The point is that he said orphaned packages with low popcon score should be removed from the archive. Meanwhile, on IRC we had a discussion about accessibility packages, which of course have low popcon score as it’s pretty little chance Orca will only be used by blind people, but are crucial for those few and I think they have to be available even if they were full of bugs and anyone is caring about them (finding someone to do care is topic for another discussion). Those packages are as important for those people as the kernel for us. Even more perhaps.
Don Armstrong has a very funny and interesting way of presenting his projects. However, I’m thinking lately that there’s too much effort trying to enhance the way DDs deal with bugs. Effort that could perhaps be targeted somewhere else, such as actually dealing with those bugs.

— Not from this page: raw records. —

o-Ni<sub>4</sub>B<sub>3</sub> by PBEsol -> bulk modulus 283 GPa
half-Heusler ZrPdSn by r2SCAN+rVV10 -> total magnetic moment per atom 0.00 μB per atom
cubic HfAu<sub>2</sub>Zn (No. 225) by r2SCAN -> total magnetic moment per atom 0.00 μB per atom
orthorhombic Lu<sub>2</sub>Mo<sub>3</sub>O<sub>12</sub> (No. 60), Co-on-Lu substitution (Co<sub>Lu</sub>) by the study of a defect (r2SCAN, against HSE06's band edges) -> formation energy of the defect with the Fermi level at mid-gap, under growth conditions that favour it 1.19 eV
orthorhombic CoRhAs (No. 62) by r2SCAN -> largest local moment 0.85 μB, saturation magnetisation μ_0M_s 0.25 T, absolute spin polarisation at the Fermi level 48 %, lowest energy among non-FM spin configurations, referenced to FM 7 meV per magnetic atom
Sb3AsTe6 (Cm) by r2SCAN+D4 -> computed minimum vertical gap of the isolated monolayer minus its band gap 0.20 eV, isolated-layer ionization energy IE (work function if metallic) 4.91 eV, vacuum level offset ΔE<sub>vac</sub> between the two sides of an isolated layer 0.01 eV, computed E<sub>g</sub>(monolayer) − E<sub>g</sub>(bulk) 0.27 eV, total magnetic moment per area of an isolated single layer 0 μB per nm²
triclinic PdCd<sub>8</sub>Sn<sub>7</sub>Sb<sub>8</sub>As<sub>8</sub> (No. 1) by r2SCAN+rVV10 -> bulk modulus 51 GPa
triclinic Lu<sub>17</sub>Al<sub>6</sub>MoO<sub>36</sub> (No. 1) by r2SCAN (remark: the magnetic order is undecided) -> largest local moment 1.69 μB, saturation magnetisation μ_0M_s 0.05 T, lowest energy among non-FM spin configurations, referenced to FM 0.0 meV per magnetic atom
TlSbTe2 (R-3m) by r2SCAN -> ΔH<sub>f</sub> -0.26 eV atom⁻¹
cubic Nb<sub>6</sub>PtAu (No. 200) by r2SCAN -> modulus of elasticity in shear 81 GPa, modulus of elasticity in tension 215 GPa
trigonal LiCePd<sub>2</sub>As<sub>2</sub> (No. 164) by r2SCAN -> bulk modulus 93 GPa
tetragonal MgZn<sub>3</sub>Se<sub>4</sub> (No. 121) by HSE06 -> total magnetic moment per atom 0.00 μB per atom
hexagonal InTaSe<sub>2</sub> (No. 187) by r2SCAN -> modulus of elasticity in shear 24 GPa, modulus of elasticity in tension 61 GPa
antiperovskite Sc<sub>3</sub>InN (No. 221) by PBEsol -> ΔH<sub>f</sub> -1.23 eV atom⁻¹
triclinic Pt<sub>3</sub>Zr(SO<sub>4</sub>)<sub>4</sub> (No. 1) by r2SCAN -> total magnetic moment per atom 0.00 μB per atom
trigonal Ti<sub>2</sub>NbO<sub>6</sub> (No. 162), (10-12) face by r2SCAN -> work function Φ 4.36 eV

Simulation summary

rhombohedral magnesium zirconium lead oxide Mg2ZrPbO6 (space group #146) was studied in WC, where its calculated lowest direct bandgap equals 2.651 eV.
Within DFT-r2SCAN, tetragonal ordered AlAs0.75Sb0.25 (space group #115) is found to have a calculated lowest direct bandgap of 1.366 eV.
Within HSE06+D3, monoclinic GeIBr2 (space group #12) (pressure: 1 GPa) is found to have a calculated lowest direct bandgap of 3.342 eV and a hole conductivity effective mass (directional harmonic mean) of 1.916 m0.
C4OS5 (space group Pc) (at 4 GPa) was studied in DFT (LDA), where its calculated lowest direct bandgap equals 1.367 eV.
In experiments on unstrained SnO2 (P42/mnm), the band gap is 3.6 eV (300 K, optical). Within evGW@r²SCAN, rutile SnO2 (under +2.25% shear between [110] and [001]) is found to have a calculated lowest direct bandgap of 3.610 eV.
SrCaPb (space group Pnma) was studied in DFT-HSE06, where its calculated lowest direct bandgap equals 0.659 eV.
triclinic C6H11NO2 (space group #2) was studied in vdW-DF2, where its calculated lowest direct bandgap equals 4.909 eV.
monoclinic platinum tin selenide PtSnSe3 (space group #12) was studied in rev-vdW-DF2, where its calculated lowest direct bandgap equals 0.653 eV.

NaGaSe2 in I-42d | DFT-r2SCAN | calculated band gap: 2.39 eV
trigonal Li2Se2Sr(11-20) in P-3m1, 8.6 Å thick layer | DFT-r2SCAN | ionization energy: 4.95 eV
cubic Laves phase Ir2Np, Hf replacing Np (Hf_{Np}), 1 in every 8 substituted | DFT-PBEsol | lattice constant a: 7.430 Å | mean distance from the doped site to its 16 nearest neighbours: 3.106 Å | change in volume per atom: -0.911 %
orthorhombic InPd3(100) in Pmmn, 6.9 Å thick layer | mBEEF | work function: 4.76 eV
hexagonal NSnY2(11-20) in P63/mmc, 8.7 Å thick layer | DFT-HSE06 | work function: 2.97 eV
rhombohedral As3Cl3SSe2 in R3 | DD-r2SCANH | calculated band gap: 1.72 eV
ClI2InPb, Te replacing I (Te_{I}) in a sheet, with 25% tellurium | DFT (LDA) | calculated gap between filled and empty levels: 0.000 eV
tetragonal AgGa2Se4 in P-42m, Au replacing Ag (Au_{Ag}), 1 in every 4 substituted | DFT (LDA) (remark: doubtful: it includes the strain energy of another functional's geometry) | substitution energy: 0.17 eV
SSb4Te5, neutral missing Te atom (v_{Te}) (site 5 of 5) in a sheet, supercell of 20 atoms | DFT-PBEsol (remark: doubtful) | electron affinity: 4.39 eV
monoclinic Hf3N7NbZr3 in Cm, O replacing N (O_{N}) (site 5 of 7), 1 in every 21 substituted | DFT-PBEsol | density of states within about 0.4 eV of the Fermi level: 0.328 states/eV per atom
tetragonal CoPt2W(100) in I4/mmm, 5.7 Å thick layer | DFT-HSE06 | magnetic moment: 0.49 μB per atom
monoclinic CdGa4P4Se in Cm | DFT-r2SCAN | hole mass (harmonic mean over directions): 0.259 m_e
ZrIr6Al5 in Cmmm | MACE-MPA-0 (machine-learned potential) | volume: 14.5 Å³ per atom
tetragonal Co4NiPt4(100) in I4/mmm, 7.9 Å thick layer | DFT-HSE06 | density of states within about 0.2 eV of the Fermi level: 0.276 states/eV per atom | spin polarisation near the Fermi level: -16.19 %
orthorhombic As3Sc4Se in Cmmm, neutral missing Se atom (v_{Se}), 32-atom supercell, referenced to the pure elements | SG4 (remark: doubtful: it includes the strain energy of another functional's geometry) | formation energy: 4.11 eV
tetragonal Br5IMoRb2 in I4mm, neutral I on the Br site (I_{Br}) (5-fold site), supercell of 36 atoms | DFT-HSE06 | density of states within about 0.4 eV of the Fermi level: 0.018 states/eV per atom | net spin moment of the cell: 8 μB | largest spin moment on one atom: 1.647 μB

Computed values

low-density a-InGaZnO4 (ρ = 5.24 g/cm³), O atom (bonded to 2 In and 1 Zn; 2.67 Å from the defect) at an O vacancy (charge 0; the missing O was bonded to 3 In and 1 Zn; nearest metals In at 1.5 Å, In at 2.0 Å, Zn at 2.8 Å, In at 2.8 Å and In at 3.3 Å) by r2SCAN (remark: such values missed their lab check; a learned potential made the glass) -> quadrupole coupling C_Q of ¹⁷O 5.19 MHz, field-gradient asymmetry η 0.56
Answer: electronic dielectric constant in the basal plane 4.72 and ε_zz^∞ (z ∥ c) 4.80

Q: What does a mean-field microkinetic model on rev-vdW-DF2 (worse than guessing on published processes) give for thermal-mode ALD Mo on Mo(110) (precursor: MoI4, co-reactant: B2H6) (doses: 10 Pa for 2 s then 100 Pa for 10 s, with 5 s purges) (remark: this model missed its lab check; self-limited growth, with solid MoB2 favoured)?
A: The net Mo atom uptake per ALD cycle at 200 °C is 0.20 atoms/nm².

Q: What does r2SCAN + spin-orbit coupling + Boltzmann transport with a constant mean free path give for Hf2Ni2Sn (P42/mnm) (r2SCAN structure) (remark: the same calculation in r2SCAN missed its lab check; the mean Hall coefficient's sign depends on the scattering that is assumed)?
A: The 295 K ordinary Hall coeff. (low field, B along a, − for electrons, + for holes) is -5.58 ×10⁻¹⁰ m³/C, the low-field ordinary Hall coefficient R_H at 295 K for B ∥ c is 11.5 ×10⁻¹⁰ m³/C and the ordinary Hall coefficient R_0 in the weak-field limit at 295 K, averaged over directions (negative for electron-like carriers) is 0.113 ×10⁻¹⁰ m³/C.

Task: estimate the LAK on r2SCAN geometries result for an O atom (bonded to 3 Ga; 1.73 Å from the defect) at interstitial H (charge -1; as a hydroxyl; nearest metals Ga at 2.6 Å, Ga at 2.6 Å, Ga at 2.7 Å, Ga at 2.8 Å and Ga at 2.8 Å) in amorphous ternary oxide containing indium and gallium in a mole ratio of 1 to 5 (remark: such values missed their lab check; a learned potential made the glass; metals trap two of the electrons, and in HSE06 such forms are almost never as stable as charge +1; includes a lasting rearrangement of the glass).
Answer: C_Q (e²qQ/h) of ¹⁷O 3.61 MHz

Q: What does PBE0-D3(BJ) give for the gas-phase reaction AlCl2(NHEt) → AlCl2(NH2) + C2H4?
A: The absolute value of the TS imaginary frequency is 829 cm^-1, the r‡(C···H), breaking is 1.810 Å, the r‡(N···C), breaking is 1.607 Å and the length of the incipient N-H bond at the first-order saddle point is 1.116 Å.

Q: What does r2SCAN give for an O atom (bonded to 4 In and 1 Zn; to 4 In without the defect; 2.81 Å from the defect) at an O vacancy holding one H (charge -1; as H on metal; the missing O was bonded to 1 In and 2 Zn; nearest metals Zn at 1.9 Å, In at 2.4 Å, Zn at 2.8 Å, Ga at 3.2 Å and Ga at 3.4 Å) in low-density a-InGaZnO4 (ρ = 5.24 g/cm³) (remark: not checked against measurements; a learned potential made the glass; metals trap two of the electrons, and in HSE06 such forms are almost never as stable as charge +1; without the cell's charged background, about 0.2 eV higher per unit of positive charge; with the core hole its sign may differ)?
| Compound | Space group | System | Functional | Remark | Result |
|---|---|---|---|---|---|
| RhPoBr | - | neutral point defect V_Rh in a sheet, supercell of 36 atoms | PBEsol | - | cell spin magnetic moment 1 μB; highest spin magnetic moment among all atomic sites 0.291 μB |
| Nb₄N₅(100) | I4/m | film thickness 10.2 Å | HISS+SOC | - | computed bandgap energy 0.0 eV |
| Nb₂RuAl₃ | P6₃/mmc | - | r2SCAN | - | elastic stiffness coefficient c44 114.3 GPa; Hill-averaged Poisson ratio 0.265; longitudinal sound speed in the polycrystalline material 6.881 km/s; shear sound speed (polycrystalline) 3.893 km/s; Θ_D (elastic) 517.5 K |
| Ba₂Cu₄SnGe₃ | P-4m2 | neutral point defect Cu_Ge (4-fold site), 30-atom supercell, elemental reference states | PET-OMat-S (machine-learned potential) | - | E_f 0.8 eV |
| PtSnV₂Se₈ | C2/m | - | rVV10 | - | formation energy from the elements -0.4 eV/atom |
| Zr3Cu4Al2 | C2/m | (001) surface, 14.1 Å film | LDA | doubtful: it includes the strain energy of another functional's geometry | surface energy σ 1.7 J/m^2 |
| RbK₂SbBr₆ | R3 | point defect S_Br (site 2 of 2), 1-in-18 replacement | r2SCAN | - | ΔE_sub 2.2 eV |
| Pu2Rh2In | P4/mbm | (100) surface, 11.1 Å film | r2SCAN | - | vacuum work function 3.0 eV |
| BaAg₂SiS₂Te₂(100) | C2 | film thickness 14.2 Å | HSE12s | doubtful: the cells may differ in a second way, such as a distortion that only some of them made, so their differences needn't come from the stated change | computed bandgap energy 2.1 eV |
| BaSiSe₃ | C2/m | - | r2SCAN | - | conduction-band effective mass 0.73 m0 |
| Y3PdCu2 | P4/mmm | - | HISS | - | DOS within ~0.2 eV of E_F 0.607 states/eV per atom |
| Sc5SnBi4 | I4/m | (110) surface, 19.8 Å film | BEEF-vdW | doubtful: it includes the strain energy of another functional's geometry | surface energy σ 0.7 J/m^2 |
| Cs₂CaCdI₆ | - | (10-10)-oriented film, thickness t ≈ 7 Å | HSE06 | - | computed bandgap energy 3.7 eV |
| NiIn₃ | P4₂/mnm | point defect Pb_In (6-fold site), 1-in-24 replacement | optPBE-vdW | - | DOS within ~0.4 eV of E_F 0.500 states/eV per atom |
| Fe₃CoPtNi | Amm2 | - | PBEsol | - | length of lattice vector a 3.577 Å; cell parameter along the b axis 3.627 Å; c 10.79 Å; mass per unit volume 11.40 g cm⁻³; mean nearest-neighbour (NN) spacing 2.488 Å; mean bond length at the Pt site for 12-fold coordination 2.571 Å |
| Pd₄Ag₃Ga | I4/mmm | - | HSEsol | - | computed bandgap energy 0.0 eV |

abstraction reaction MoBr4 + H → MoBr3 + HBr in the gas phase by transition-state theory with Eckart tunneling on PW6B95-D3(BJ)//ωB97X-D3(BJ) (remark: not checked against measurements) → log10 of the bimolecular rate constant in cm³/(molecule·s) at 100 °C (high-pressure limit) -11.1, log10 of the bimolecular rate constant in cm³/(molecule·s) at 200 °C (high-pressure limit) -10.9, log10 of the bimolecular rate constant in cm³/(molecule·s) at 300 °C (high-pressure limit) -10.6, log10 of the bimolecular rate constant in cm³/(molecule·s) at 400 °C (high-pressure limit) -10.5
the gas-phase abstraction MoOF4 + CH3 → MoOF3 + CH3F by transition-state theory with Eckart tunneling on PBE0-D3(BJ)//ωB97X-D3(BJ) (remark: not checked against measurements) → log10 of the bimolecular rate constant in cm³/(molecule·s) at 100 °C (high-pressure limit) -16.0, log10 of the bimolecular rate constant in cm³/(molecule·s) at 200 °C (high-pressure limit) -15.2, log10 of the bimolecular rate constant in cm³/(molecule·s) at 300 °C (high-pressure limit) -14.6, log10 of the bimolecular rate constant in cm³/(molecule·s) at 400 °C (high-pressure limit) -14.2
addition reaction RuO4 + H2 → RuH(O)3(OH) in the gas phase by transition-state theory with Eckart tunneling on CCSD(T)//ωB97X-D3(BJ) (remark: not checked against measurements; may be far slower at low pressure; its basis overbinds saddles with such heavy atoms, so the barrier is probably too low) → log10 of the bimolecular rate constant in cm³/(molecule·s) at 100 °C (high-pressure limit) -40.8, log10 of the bimolecular rate constant in cm³/(molecule·s) at 200 °C (high-pressure limit) -35.7, log10 of the bimolecular rate constant in cm³/(molecule·s) at 300 °C (high-pressure limit) -31.7, log10 of the bimolecular rate constant in cm³/(molecule·s) at 400 °C (high-pressure limit) -28.7
the gas-phase ligand exchange TiF4 + SiCl4 → TiClF3 + SiCl3F by transition-state theory with Eckart tunneling on r2SCAN-D4//ωB97X-D3(BJ) (remark: not checked against measurements) → log10 of the bimolecular rate constant in cm³/(molecule·s) at 100 °C (high-pressure limit) -24.5, log10 of the bimolecular rate constant in cm³/(molecule·s) at 200 °C (high-pressure limit) -22.3, log10 of the bimolecular rate constant in cm³/(molecule·s) at 300 °C (high-pressure limit) -20.9, log10 of the bimolecular rate constant in cm³/(molecule·s) at 400 °C (high-pressure limit) -19.8
bimolecular gas-phase exchange AlF3 + SiH2Cl2 → AlClF2 + SiH2ClF by transition-state theory with Eckart tunneling on CCSD(T)//ωB97X-D3(BJ) (remark: not checked against measurements; overstated, as the saddle lies below the reactants) → log10 of the bimolecular rate constant in cm³/(molecule·s) at 100 °C (high-pressure limit) -13.4, log10 of the bimolecular rate constant in cm³/(molecule·s) at 200 °C (high-pressure limit) -13.6, log10 of the bimolecular rate constant in cm³/(molecule·s) at 300 °C (high-pressure limit) -13.7, log10 of the bimolecular rate constant in cm³/(molecule·s) at 400 °C (high-pressure limit) -13.7
gas-phase reaction SiCl(CH3)3 + Si(NH2)(OSiH3)3 → Si(CH3)3(NH2) + SiCl(OSiH3)3, second reactant: a molecular model of an amino group on oxide; surface modeled: silicon oxynitride by transition-state theory with Eckart tunneling on ωB97M-V//ωB97X-D3(BJ) (remark: not checked against measurements) → log10 of the bimolecular rate constant in cm³/(molecule·s) at 100 °C (high-pressure limit) -28.7, log10 of the bimolecular rate constant in cm³/(molecule·s) at 200 °C (high-pressure limit) -26.4, log10 of the bimolecular rate constant in cm³/(molecule·s) at 300 °C (high-pressure limit) -24.8, log10 of the bimolecular rate constant in cm³/(molecule·s) at 400 °C (high-pressure limit) -23.7
gas-phase metathesis of TaCl5 with SiH3N(CH3)2 to form Ta(N(CH3)2)Cl4 and SiH3Cl by transition-state theory with Eckart tunneling on r2SCAN-D4//ωB97X-D3(BJ) (remark: not checked against measurements) → log10 of the bimolecular rate constant in cm³/(molecule·s) at 100 °C (high-pressure limit) -19.4, log10 of the bimolecular rate constant in cm³/(molecule·s) at 200 °C (high-pressure limit) -18.7, log10 of the bimolecular rate constant in cm³/(molecule·s) at 300 °C (high-pressure limit) -18.2, log10 of the bimolecular rate constant in cm³/(molecule·s) at 400 °C (high-pressure limit) -17.8
gas-phase reaction between MoOCl3 and SiH2 yielding the insertion product MoO(SiH2Cl)Cl2 by transition-state theory with Eckart tunneling on ωB97M-V//ωB97X-D3(BJ) (remark: this method missed its lab check on rates; in ωB97M-V at 300 °C it's limited by collisions, so only an upper bound; overstated, as the saddle lies below the reactants; may be far slower at low pressure) → log10 of the bimolecular rate constant in cm³/(molecule·s) at 100 °C (high-pressure limit) -9.4, log10 of the bimolecular rate constant in cm³/(molecule·s) at 200 °C (high-pressure limit) -9.3, log10 of the bimolecular rate constant in cm³/(molecule·s) at 300 °C (high-pressure limit) -9.3, log10 of the bimolecular rate constant in cm³/(molecule·s) at 400 °C (high-pressure limit) -9.2
homogeneous gas-phase protolytic reaction between TaCl5 and HI producing TaCl4I and HCl by transition-state theory with Eckart tunneling on PBE0-D3(BJ)//ωB97X-D3(BJ) (remark: the same calculation in ωB97M-V missed its lab check on rates) → log10 of the bimolecular rate constant in cm³/(molecule·s) at 100 °C (high-pressure limit) -15.6, log10 of the bimolecular rate constant in cm³/(molecule·s) at 200 °C (high-pressure limit) -15.1, log10 of the bimolecular rate constant in cm³/(molecule·s) at 300 °C (high-pressure limit) -14.7, log10 of the bimolecular rate constant in cm³/(molecule·s) at 400 °C (high-pressure limit) -14.4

Again, Madduck gave an excellent speech. This time about some sort of meta packaging tool, something that’ll help different distributions to interact with each other.
What I couldn’t shake off my mind is that such interaction must be given by upstream. And if upstream refuses to implement something all major distros are including by themselves, the problem shouldn’t be solved by such a tool but by making upstream come to their senses or understanding their reasons and maybe even forking.
My point is, I love interaction. I love sharing. I love working together. But I don’t think interaction between distros, dodging upstream is good in any way.
The typical infrastructure presentation, with lots of networked devices in most of the slides. And, as in everyone of those presentations, the speaker was very funny.
With little participation from us listeners, Don tried to enhance the way maintainers deal with packages that have way too many, or really old, bugs. He’s been working on Debian BTS’ frontend, and although it looked kind of a work in progress, it looked useful.
Dinner Link to heading
Arrived late. There were no chairs left, anywhere.
Just bought my little contribution to this event, some cheese made of sheep milk. But, there won’t be updates about this today. No drinking and blogging is a strong policy I respect quite a lot.